| EXCERPTED PASSAGE |
Does intellectual history make an appearance in the survey? Should it?


Today I gave my favorite lecture, which wins this honor in part because I love the material and in part because I think I connect with the students in a way that I normally haven’t yet.

The subject is the decline of the Victorian ethos as the dominant form in American culture and life. I crib enormously from Henry F. May’s classic book The End of American Innocence: A Study in the First Years of Our Own Time. I read excerpts from The Masses and from T.S. Eliot’s “The Love Song of J. Alfred Prufrock.” And I get giddy. I love this stuff. This is a massive cultural transformation away from the universal belief in progress and the moral certainties of the Victorians (and their facial hair) and toward the cynicism and groping for a broader, more humanly awareness of the carnal and artistic urges that drive humankind. It’s more comfortably terrain.

I use this transformation as a preparation to “the twenties,” and then I get caught: is it still fair to say these are the first years of our time? Does the post-World War II period fit better? Post-1991? Post-9/11?

At any rate, I ask my students if they’ve ever heard of William Dean Howells, who was widely considered the best American writer of the turn of the century. Today none of them had. (They had, of course, heard of Fitzgerald, which proved my point perfectly–of the foreignness of the Progressive Era, if not of its ideas). Still, I wondered if we should teach more broadly in our surveys, to include literature, culture, and the intellect. Religion might fit in with that too.

4 thoughts on “Anyone heard of William Dean Howells? –my favorite lecture

  1. As you and Prof. Blum have pointed out previously, to add something means leaving something else out. I like the idea that no two survey classes look the same, that each class reflects the interests of the instructor and (ideally) the students. This said, to what extent, I wonder, should teachers be transparent about the choices they are making, openly discussing what they are leaving out and why?

  2. As to answer your question regarding William Dean Howells, I have never heard of this man in my life. As you suggested, of course I have heard of Fitzgerald and a few others such as Upton Sinclair and Mark Twain, both cynical and satirical. While broad can be a good way to go, if gone too broad can have no true structure or purpose. I do feel including literature, culture, and intellect, even religion, to be an important aspect in surveys because they too play a vital role in history by affecting society. Who knows how America would be if the staunch Victorian code of ethics had not been broken in the 20’s.

| WHAT YOU WILL DO |
According to the excerpted passage, what is the title of the classic book by Henry F. May that the lecturer draws on heavily?

| AVAILABLE DATA |
Calculated properties

Calculations on Co3GaGe2 (space group P6/mmm) with MACE-MPA-0 (machine-learned potential) yield a frequency of the lowest Γ-point optical mode (negative values denote imaginary frequencies) of 118.6 cm-1.

Calculations on BaMgAgGa (space group R3m) with LAK yield a computed energy gap of 0.00 eV.

Calculations on Ba2Pd3P3 (space group Immm) with vdW-DF-C09 yield a near-Fermi-level density of states (DOS, window half-width ≈ 0.4 eV) of 0.372 states/eV per atom.

Calculations on C4H10N4O2 (space group P21/c) with DSH yield a computed lowest direct band-gap energy E_dir of 7.993 eV.

With DFT (LDA), we obtain for Pb2SnHf3O9 (space group Cmmm) (remark: doubtful) a hole effective mass (harmonic mean over directions) of 0.482 mₑ.

With rev-vdW-DF2, we obtain for TlI-type SnS (uniaxial [010] strain of -0.8%) a median energy of optical transitions of 2.449 eV, an energy difference ΔE with respect to the unstrained lattice of 0.317 meV atom⁻¹ and a uniaxial tensile stress (negative in compression) of -0.458 GPa.

Calculations on Ta5Nb3 (space group Im-3m) with DFT (r2SCAN) yield a frequency of the lowest Γ-point optical mode (negative values denote imaginary frequencies) of 97.66 cm-1.

Calculations on C5H4N2O2 (space group P21/m) (at 1 GPa) with HISS (remark: doubtful) yield a hole effective mass (harmonic mean over directions) of 6.572 mₑ.

With hybrid DFT (HSE06), we obtain for Y2C3N6 (space group R-3c) a computed lowest direct band-gap energy E_dir of 5.372 eV.

With MS0, we obtain for MnB4 (space group Pnnm) (+3% biaxial strain in the (100) plane, other dimensions held) a near-Fermi-level density of states (DOS, window half-width ≈ 0.2 eV) of 0.095 states/eV per atom, a degree of spin polarisation around EF of -13.90 % and a largest on-site spin moment of 0.667 Bohr magnetons.

Calculations on InGa3P3Sb (space group P3m1) with DFT (PBEsol) yield a frequency of the lowest Γ-point optical mode (negative values denote imaginary frequencies) of 41.39 cm-1.

With DFT (r2SCAN), we obtain for MnCuSn (space group Pnma) a near-Fermi-level density of states (DOS, window half-width ≈ 0.4 eV) of 0.493 states/eV per atom, a degree of spin polarisation around EF of -39.84 % and a largest on-site spin moment of 3.872 Bohr magnetons.

Calculations on MgCdCu3Sn (space group P63mc) with PET-OMAD-S (machine-learned potential) yield a G_VRH of 30.24 GPa, a VRH Young's modulus of 81.96 GPa, a c11 of 139.3 GPa, a c12 of 66.85 GPa, a c13 of 69.49 GPa and a c33 of 160.4 GPa.

Calculations on Ta4SnC2Te (space group P-6m2) with MS2 yield a near-Fermi-level density of states (DOS, window half-width ≈ 0.2 eV) of 0.434 states/eV per atom.

Calculations on HfIr5Al4 (space group P4/mmm) (uniaxial [001] strain of +2.25%) with TPSS yield a V/N of 14.4 Å³/atom.

Calculations on Pd7Pb (space group Fm-3m) with EAM (force field) yield a frequency of the lowest Γ-point optical mode (negative values denote imaginary frequencies) of 38.53 cm-1.

With r2SCAN+D3(BJ), we obtain for YBrClI (space group P-1) (-0.5% uniaxial strain along [010]) a lattice parameter along the a axis of 7.896 Å, a unit cell dimension b of 7.916 Å, a c of 7.982 Å, a mass density of 4.513 g/cm3, an average nearest-neighbour interatomic distance of 2.849 Å and a minimum first-shell distance around Cl of 2.700 Å.

Calculations on Zn5HgTe6 (space group P1) with DFT (PBEsol) yield a median energy of optical transitions of 2.988 eV.

With RPA@r2SCAN, we obtain for PdSi (space group F-43m) an energy difference ΔE with respect to the Pnma phase of 620.9 meV atom⁻¹.

With DFT (r2SCAN), we obtain for MnPtS2 (space group R-3m) (alternating spin-up and spin-down (0001) planes) (remark: doubtful: it includes the strain energy of another functional's geometry) an energy relative to the FM-initialized state of 26.94 meV per Mn atom.

Calculations on Sc2H2FBr3 (space group P3m1) (shear strain of +4.5% between the [11-20] and [0001] directions) with M06-SX yield a computed lowest direct band-gap energy E_dir of 4.573 eV.

Calculations on EuCoZn3 (space group Pm-3m) with SevenNet-l3i5 (machine-learned potential) (remark: without LO-TO splitting) yield an ω_max(Γ) of 326 cm-1.

Calculations on Bi2GeN (space group P63/mmc) with DFT (PBEsol) yield an enthalpy of formation of 0.55 eV per atom.

With hybrid DFT (HSE06), we obtain for Cs2K2HfS4 (space group C222) a computed energy gap of 3.54 eV.

With PET-OMat-S (machine-learned potential), we obtain for Cd5S3Se2 (space group Immm) (shear strain of +1.5% between the [001] and [100] directions) an energy difference ΔE with respect to the unstrained lattice of 0.551 meV atom⁻¹ and a shear stress component of 0.523 GPa.

With hybrid DFT (HSE06), we obtain for Ag2TiS2Te (space group Cmc21) a V/N of 25.7 Å³/atom.

With mBEEF, we obtain for Ga4NAs2P (space group R3m) a computed energy gap of 0.00 eV.

Calculations on ZrCo2In (space group Fm-3m) with PET-OMat-S (machine-learned potential) yield a bulk elastic modulus of 140 GPa.

Calculations on SnGeSi3 (space group C2/m) with DFT (r2SCAN) yield a conduction-band effective mass of 0.24 mₑ.

Calculations on CoCu3In4 (space group P4/mmm) with DFT (r2SCAN) yield a V/N of 16.4 Å³/atom.

Calculations on Ge2STe (space group R3m) (+0.75% biaxial strain parallel to (0001)) with HSE06@PBE yield a computed energy gap of 0.48 eV.

Calculations on Na3VSSe3 (space group R3m) with HSE12s yield a conduction-band effective mass of 2.86 mₑ.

Simulation summary

Task: estimate the r2SCAN+U result for vanadium(IV) oxide [#128].
Answer: magnetization M 0.0 Bohr magnetons per atom

Task: estimate the DFT-r2SCAN result for Al<sub>2</sub>RhFe [#129] (remark: the magnetic order is undecided).
Answer: magnetization M 0.6 Bohr magnetons per atom

Q: What does DFT-r2SCAN give for CoMgC [#65]?
A: The magnetization M is 0.0 Bohr magnetons per atom.

Q: What does DFT-r2SCAN give for Be2Mo2BN5 [R3m]?
A: The magnetization M is 0.0 Bohr magnetons per atom.

Task: estimate the r2SCAN+rVV10 result for AgSc<sub>2</sub>O<sub>6</sub>P [#132].
Answer: magnetization M 0.0 Bohr magnetons per atom

Q: What does r2SCAN+U give for Mo<sub>4</sub>Mg<sub>15</sub>O<sub>21</sub> [#193]?
A: The magnetization M is 0.0 Bohr magnetons per atom.

Task: estimate the DFT-r2SCAN result for Ta2Ir5Si [P-62m].
Answer: magnetization M 0.0 Bohr magnetons per atom

Task: estimate the r2SCAN+rVV10 result for OsTm<sub>4</sub>LaTe<sub>4</sub> [#139] (remark: 4f moments left out).
Answer: magnetization M 0.0 Bohr magnetons per atom

Q: What does DFT-r2SCAN give for TiCdN<sub>2</sub> [#141]?
A: The magnetization M is 0.0 Bohr magnetons per atom.

Q: What does r2SCAN+rVV10 give for AlBiSe<sub>2</sub>F<sub>4</sub> [#1]?
A: The magnetization M is 0.0 Bohr magnetons per atom.

Q: What does r2SCAN+U give for TaCoSr<sub>3</sub>O<sub>7</sub> [#107] (remark: the magnetic order is undecided)?
A: The magnetization M is 0.0 Bohr magnetons per atom.

Q: What does r2SCAN+rVV10 give for Pd<sub>7</sub>CoY<sub>8</sub>Sb<sub>8</sub> [#216]?
A: The magnetization M is 0.0 Bohr magnetons per atom.

Q: What does DFT-r2SCAN give for Hf<sub>2</sub>CuO<sub>5</sub> [#14]?
A: The magnetization M is 0.0 Bohr magnetons per atom.

Q: What does DFT-r2SCAN give for MoPaO<sub>4</sub> [#109]?
A: The magnetization M is 0.0 Bohr magnetons per atom.

Task: estimate the DFT-HSE06 result for apatite-type strontium vanadate fluoride.
Answer: magnetization M 0.0 Bohr magnetons per atom

Q: What does DFT-r2SCAN give for CuSrLiO<sub>2</sub> [#15]?
A: The magnetization M is 0.0 Bohr magnetons per atom.

Q: What does r2SCAN+U give for copper(II) hexafluorotitanate [#2]?
A: The magnetization M is 0.0 Bohr magnetons per atom.

Q: What does r2SCAN+rVV10 give for TlCrTe2 [Fd-3m]?
A: The magnetization M is 0.8 Bohr magnetons per atom.

Task: estimate the r2SCAN+rVV10 result for Cs3TlI4 [R-3m].
Answer: magnetization M 0.0 Bohr magnetons per atom

Task: estimate the r2SCAN+rVV10 result for TaIrRuSe<sub>6</sub> [#31].
Answer: magnetization M 0.0 Bohr magnetons per atom

Q: What does DFT-r2SCAN give for SnZrGe<sub>2</sub> [#12]?
A: The magnetization M is 0.0 Bohr magnetons per atom.

Q: What does r2SCAN+U give for Li<sub>2</sub>Zn<sub>6</sub>MnFeO<sub>14</sub>C<sub>2</sub> [#1] (remark: the magnetic order is undecided)?
A: The magnetization M is 0.0 Bohr magnetons per atom.

Task: estimate the DFT-r2SCAN result for WSc<sub>2</sub> [#139].
Answer: magnetization M 0.0 Bohr magnetons per atom

Task: estimate the r2SCAN+rVV10 result for HfFe3Ag2As4 [Pm].
Answer: magnetization M 0.1 Bohr magnetons per atom

Q: What does DFT-r2SCAN give for weberite calcium pyroantimonate?
A: The magnetization M is 0.0 Bohr magnetons per atom.

Task: estimate the DFT-r2SCAN result for IrMn<sub>2</sub> [#141].
Answer: magnetization M 0.0 Bohr magnetons per atom

Task: estimate the DFT-r2SCAN result for PtRh<sub>4</sub>RuNb<sub>2</sub> [#139].
Answer: magnetization M 0.0 Bohr magnetons per atom

Q: What does DFT-r2SCAN give for BaAlO<sub>4</sub> [#20] (remark: the magnetic order is undecided)?
A: The magnetization M is 0.2 Bohr magnetons per atom.

Task: estimate the r2SCAN+rVV10 result for PtBi<sub>2</sub>O<sub>6</sub> [#163].
Answer: magnetization M 0.0 Bohr magnetons per atom

Q: What does DFT-r2SCAN give for Ru<sub>5</sub>Mg [#5]?
A: The magnetization M is 0.0 Bohr magnetons per atom.

Task: estimate the r2SCAN+rVV10 result for BPF6 [Pmmn].
Answer: magnetization M 0.0 Bohr magnetons per atom

Q: What does DFT-r2SCAN give for VBeCsS<sub>3</sub> [#194]?
A: The magnetization M is 0.0 Bohr magnetons per atom.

| RESPONSE TO THE TASK |
The End of American Innocence: A Study in the First Years of Our Own Time